Egg Nutrition Center, science division of The American Egg Board, subscribes to the belief that proven nutrition education programs conceived "by teachers for teachers” should be shared with all teachers for the greater good.  The teachers ENC  has interviewed have all expressed a willingness to do just that.  With this in mind, ENC-Teacher Exchange is constantly searching for the best available teaching methods and newest types of teaching tools being employed to encourage students to eat better, become more active and, in doing both, help reverse rising obesity trends in the U.S. 

What's planned for creative teaching teams?"

We strongly encourage members of ENC-Teacher Exchange to E-mail or phone us with their ideas for new types of teaching tools, including lesson plans, posters, PowerPoint Presentations and videos that resonate with students. Teachers are invited to work on their own, or form 2- or 3-person creative teams, to conceive and develop one new or measurably upgraded type of "health and nutrition" teaching tool.   We've seen in recent years that some teachers are developing their own software and making it available online for free to teachers and students, which is precisely the type of innovation that ENC-Teacher Exchange seeks to advance and promote.  In return for asking teachers to invest from 8 to 10 hours of time over a period of about one month to develop or update one new teaching tool, ENC will pay a $500 honorarium to each teacher who fulfills that time commitment.  ENC plans to invite several teachers to participate in this program in the 2012-13 school year to measure the effectiveness of this venture. "ideas" must be transformed into teaching tools that are published on the ENC-Teacher Exchange web site to merit an honorarium.  

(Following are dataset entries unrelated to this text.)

Relaxed structures from a DFT study of HfCl4 adsorbed on bare β-Si3N4(10-10)

They can include metastable forms and reference structures, such as a clean host or a free molecule. Learned potentials proposed many of the starting structures, and made any amorphous part.

A slab (Cl4H12HfN48Si36), relaxed in r2SCAN+rVV10 with the first 48 atoms held:
101
Lattice="11.5584 0 0 -1.5723 11.451 0 0 0 27" pbc="T T F"
H 10.957 0.417 5
H 8.768 2.325 5
H 6.58 4.234 5
H 4.391 6.143 5
H 2.203 8.051 5
H 0.014 9.96 5
H 4.838 0.961 6.159
H 2.649 2.869 6.159
H 0.461 4.778 6.159
H 9.831 6.686 6.159
H 7.642 8.595 6.159
H 5.454 10.504 6.159
Si 10.872 0.317 6.477
Si 8.683 2.225 6.477
Si 6.495 4.134 6.477
Si 4.306 6.042 6.477
Si 2.118 7.951 6.477
Si -0.071 9.859 6.477
N 5.232 0.477 6.955
N 9.247 0.663 6.975
N 3.044 2.386 6.955
N 7.058 2.571 6.975
N 0.855 4.294 6.955
N 4.87 4.48 6.975
N 10.225 6.203 6.955
N 2.681 6.388 6.975
N 8.037 8.111 6.955
N 0.493 8.297 6.975
N 5.848 10.02 6.955
N 9.863 10.205 6.975
N 0.355 1.511 7.179
N 9.725 3.42 7.179
N 7.536 5.328 7.179
N 5.348 7.237 7.179
N 3.159 9.145 7.179
N 0.971 11.054 7.179
Si 1.998 1.187 7.629
Si -0.191 3.095 7.629
Si 9.18 5.003 7.629
Si 6.991 6.912 7.629
Si 4.803 8.82 7.629
Si 2.614 10.729 7.629
Si 6.138 1.516 7.997
Si 3.95 3.425 7.997
Si 1.761 5.333 7.997
Si -0.427 7.242 7.997
Si 8.943 9.15 7.997
Si 6.754 11.059 7.997
N 7.286 0.615 8.905
N 5.052 2.504 8.918
N 2.887 4.409 8.915
N 0.697 6.348 8.907
N 10.084 8.237 8.897
N 7.867 10.156 8.899
N 1.938 1.097 9.447
N -0.018 3.232 9.357
N 7.145 7.063 9.357
N 2.752 10.896 9.358
N 9.164 4.955 9.465
N 4.778 8.78 9.465
Si 3.474 0.534 10.403
Si 1.172 2.541 10.404
Si 10.64 4.349 10.403
Si 8.385 6.351 10.393
Si 6.268 8.199 10.393
Si 3.977 10.159 10.404
Si -0.672 11.364 10.49
Si 10.218 8.384 10.644
Si 8.011 10.306 10.646
Si 7.421 0.752 10.661
Si 5.214 2.631 10.669
Si 2.994 4.57 10.666
Si 0.83 6.497 10.663
Si 8.099 3.707 10.835
Si 3.68 7.56 10.835
N 9.793 10.123 10.772
N 6.969 2.463 10.89
N 2.589 6.283 10.89
N 4.711 4.293 11.03
N 9.138 0.508 11.062
N 0.359 8.164 11.062
N 9.632 3.217 11.327
N 7.398 5.174 11.341
Si 5.779 5.506 11.29
N 5.231 7.064 11.339
N 2.988 9.012 11.33
N 0.282 1.276 11.394
N 4.229 1.547 11.4
N 2.071 3.433 11.395
N -0.094 5.356 11.356
N 9.254 7.299 11.366
N 7.085 9.188 11.369
N 0.764 10.934 11.392
N 4.861 11.117 11.353
Si 10.148 1.66 11.732
Si 1.374 9.312 11.732
Hf 1.215 0.271 13.272
Cl 10.466 1.694 13.838
Cl 1.369 9.634 13.838
Cl 9.79 10.102 14.119
Cl 2.287 1.504 14.864

A slab (Cl4H12HfN48Si36), relaxed in r2SCAN+rVV10 with the first 48 atoms held:
101
Lattice="11.5584 0 0 -1.5723 11.451 0 0 0 27" pbc="T T F"
H 10.957 0.417 5
H 8.768 2.325 5
H 6.58 4.234 5
H 4.391 6.143 5
H 2.203 8.051 5
H 0.014 9.96 5
H 4.838 0.961 6.159
H 2.649 2.869 6.159
H 0.461 4.778 6.159
H 9.831 6.686 6.159
H 7.642 8.595 6.159
H 5.454 10.504 6.159
Si 10.872 0.317 6.477
Si 8.683 2.225 6.477
Si 6.495 4.134 6.477
Si 4.306 6.042 6.477
Si 2.118 7.951 6.477
Si -0.071 9.859 6.477
N 5.232 0.477 6.955
N 9.247 0.663 6.975
N 3.044 2.386 6.955
N 7.058 2.571 6.975
N 0.855 4.294 6.955
N 4.87 4.48 6.975
N 10.225 6.203 6.955
N 2.681 6.388 6.975
N 8.037 8.111 6.955
N 0.493 8.297 6.975
N 5.848 10.02 6.955
N 9.863 10.205 6.975
N 0.355 1.511 7.179
N 9.725 3.42 7.179
N 7.536 5.328 7.179
N 5.348 7.237 7.179
N 3.159 9.145 7.179
N 0.971 11.054 7.179
Si 1.998 1.187 7.629
Si -0.191 3.095 7.629
Si 9.18 5.003 7.629
Si 6.991 6.912 7.629
Si 4.803 8.82 7.629
Si 2.614 10.729 7.629
Si 6.138 1.516 7.997
Si 3.95 3.425 7.997
Si 1.761 5.333 7.997
Si -0.427 7.242 7.997
Si 8.943 9.15 7.997
Si 6.754 11.059 7.997
N 7.268 0.631 8.928
N 5.09 2.511 8.933
N 2.871 4.417 8.912
N 0.708 6.33 8.912
N 10.059 8.244 8.915
N 7.88 10.139 8.912
N 9.341 5.179 9.323
N 2.148 1.292 9.365
N -0.213 3.006 9.446
N 4.913 8.968 9.381
N 2.78 10.877 9.368
N 6.922 6.834 9.47
Si 3.328 0.45 10.31
Si 1.247 2.426 10.393
Si 10.483 4.373 10.36
Si 8.398 6.184 10.393
Si 6.147 8.216 10.407
Si 3.948 10.049 10.36
Si 7.428 0.737 10.637
Si 5.176 2.698 10.637
Si 2.982 4.531 10.666
Si 0.747 6.416 10.675
Si 10.155 8.29 10.679
Si 7.973 10.247 10.667
Si 10.227 1.786 10.793
Si 5.876 5.587 10.844
N 9.135 0.506 10.909
N 4.733 4.353 10.891
N 0.304 8.075 10.995
N 2.479 6.176 11.055
N 9.674 9.971 11.055
N 9.462 3.203 11.185
N 0.211 1.286 11.314
N 4.214 1.462 11.349
N 6.801 2.284 11.308
N 7.384 5.034 11.3
N -0.148 5.243 11.348
N 5.159 7.048 11.341
Si 3.54 7.393 11.305
Si -0.812 11.178 11.293
N 2.133 3.349 11.374
N 9.133 7.236 11.365
N 2.966 8.957 11.389
N 6.934 9.232 11.38
N 0.817 10.82 11.366
N 4.788 11.122 11.385
Si 1.279 9.188 11.796
Si 7.938 3.526 11.867
Hf 5.463 0.943 12.849
Cl 0.937 8.916 13.787
Cl 8.226 3.379 13.873
Cl 5.052 2.927 14.075
Cl 3.455 10.799 14.473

What can teachers expect in 2013?

ENC-Teacher Exchange is a pilot program that was only launched in 2012.  Egg Nutrition Center currently views the program as a "work in progress."   In the final analysis,  Mitchell Kanter, Ph.D., Executive Director of Egg Nutrition Center, said the program must serve as a useful resource for teachers in schools across the country. 

What is Egg Nutrition Center?

Egg Nutrition Center is the science division of The American Egg Board, headquartered in Park Ridge, Illinois.  ENC's mission, as stated on its home page at eggnutritioncenter.org  reads: "ENC is a credible source of nutrition and health science information, and the acknowledged leader in research and education related to eggs."  ENC has identified steadily rising obesity trends in the U.S. as perhaps the greatest risk to the overall health of Americans, and began to develop ENC-Teacher Exchange in 2011 to help find better ways to reverse obesity trends and encourage young people to adopt healthier lifestyles.  ENC believes that school teachers for students in grades K thru 12--when partnering with parents and nutrition advisors--will prove to play the most essential role in reversing obesity in America.